Misalignment when concatenating base and embedding pickles

VeritasJoker commented 1 year ago

So there is a problem brought by pickle hierarchy that we should solve. It never came up because it only happens for 676 blenderbot (and now bert models).

In bbot/bert, we are limiting utterance length to 512, which means removing two conversations totally in 676 (convo 38 and 39, each containing a single utterance longer than 512). Thus, we won't have embeddings for these two conversations (The concatenation script accommodates by specifying 76 total convos instead of 78) but we would still have those two conversations in the base df.
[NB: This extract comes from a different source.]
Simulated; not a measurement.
{"formula": "La3CoTe", "space_group": "P6_3/m", "property": "electric field gradients and quadrupole couplings", "method": {"name": "r²SCAN+rVV10", "program": "dft", "known_error": "In our tests on 74 crystals, none a known magnet or with a U, 83 quadrupole couplings lay typically 10% from the measured ones, but small ones can be far off, and in four salts with nearly degenerate d orbitals Fe's Mössbauer splittings were mostly 1.6 to 3 times too large."}, "notes": ["The gradients are for atoms at rest. Vzz is the tensor's principal value of largest size. A coupling is the size of eQVzz/h, for the isotope's tabulated quadrupole moment Q (Stone, IAEA, INDC(NDS)-0833, 2021).", "Spin–orbit coupling is left out, which can move the gradients at and beside Te. In our tests it moved some heavy elements' by next to nothing, and Bi's in Bi₂Se₃ by over half.", "The gradients are those of the magnetic state, whose order, uneven filling of the orbitals or slight distortion can give a site a gradient or an asymmetry that the structure's symmetry forbids. Where it makes a site's atoms differ, the largest is given. An NQR line leaves out the hyperfine field of that order, which would split it.", "The remaining notes are on the crystal's structure and ground state.", "r²SCAN+rVV10 can give a metal moments that are too large, or that the real one lacks, and can choose the wrong order."], "caution": "Some of these results are doubtful; see the notes after them.", "structure": {"cell": {"a": 8.466, "c": 4.616}, "sites": [["La", "6h", 0.3549, 0.0745, 0.25], ["Co", "2a", 0, 0, 0.25], ["Te", "2c", "1/3", "2/3", 0.25]], "relaxed_in": "r²SCAN+rVV10", "starting_structure": "a calculated one from the Alexandria database"}, "values": {"sites": {"La": {"Vzz_1e21_V_per_m2": -4.45, "asymmetry": 0.7, "isotope": "139La", "quadrupole_coupling_size_MHz": 22.2, "highest_NQR_line_MHz": 4.5}, "Co": {"Vzz_1e21_V_per_m2": -4.85, "asymmetry": 0.01, "Vzz_axis": "along c (towards a neighbouring Co)", "isotope": "59Co", "quadrupole_coupling_size_MHz": 49.3, "highest_NQR_line_MHz": 10.6}, "Te": {"Vzz_1e21_V_per_m2": -1.05, "asymmetry": 0.02}}}, "ground_state": {"method": "r²SCAN+rVV10", "program": "dft", "energy_above_hull_meV_per_atom": 50, "magnetic_order": "ferromagnetic"}, "notes_on_the_results": {"notes": ["By Löwdin's projections, Co's d orbitals hold 7.79 electrons, and dxy + dx²−y² − (dxz + dyz)/2 − dz² is +0.20, with z along the axis of Vzz. These counts move charge from anions to cations, so they compare only between sites with like neighbours, and to about 0.03 electron. A positive imbalance makes Vzz more positive, but uneven p orbitals, which aren't counted, often outweigh it.", "At La and Te, a coarser mesh of k-points may change the gradient by up to a quarter, or by 0.04 × 10²¹ V/m² where it is small.", "The remaining notes are on the crystal's structure and ground state.", "The crystal's relaxation moved far from the starting structure.", "The crystal's relaxation began in space group P2_1/m with 10 atoms in the primitive cell, and ended within 0.03 Å of the higher symmetry of space group P6_3/m.", "The crystal lies 50 meV per atom above another structure of this formula, one built by analogy with a form of La₃CoSb, in space group Pnma."]}, "run_times": {"this_property": ["r²SCAN+rVV10 single point with electric field gradients, with its SCF unconverged, 2 runs (10 atoms, spin-polarised): 10 min (672 k-points) and 23 min (1,440 k-points) on 16 vCPUs (Intel Xeon).", "r²SCAN+rVV10 single point with electric field gradients, 2 runs (10 atoms, spin-polarised): 2.4 min (1,440 k-points) and 2.7 min (672 k-points) on 16 vCPUs.", "r²SCAN+rVV10 single point (10 atoms, 336 k-points, spin-polarised): 11 min on 16 vCPUs (Intel Xeon).", "Together these used 13 vCPU-hours."]}}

Since now pickle hierarchy stores base df and embedding df separately, we need to address this problem when concatenating base df and embedding df in encoding. There are three different ways I could think of:

In pickling, we store index for embedding df as well. So when we concatenate in encoding we can merge by the index.
In pickling, we delete these two conversations in the base df.
In encoding, we delete these two conversations in the base df before concatenating.

I would prefer 1 because it seems cleaner but I would be fine with 2 as well (although we need some script to regenerate or modify base_df after generate-embedding fails). For now, I can do 3 to get the results but 3 feels more like a hack.

VeritasJoker commented 1 year ago

Actually 2 and 3 won't work at all because we are removing some other utterances in other convos as well. So it has to be some sort of indexing stored in embedding df.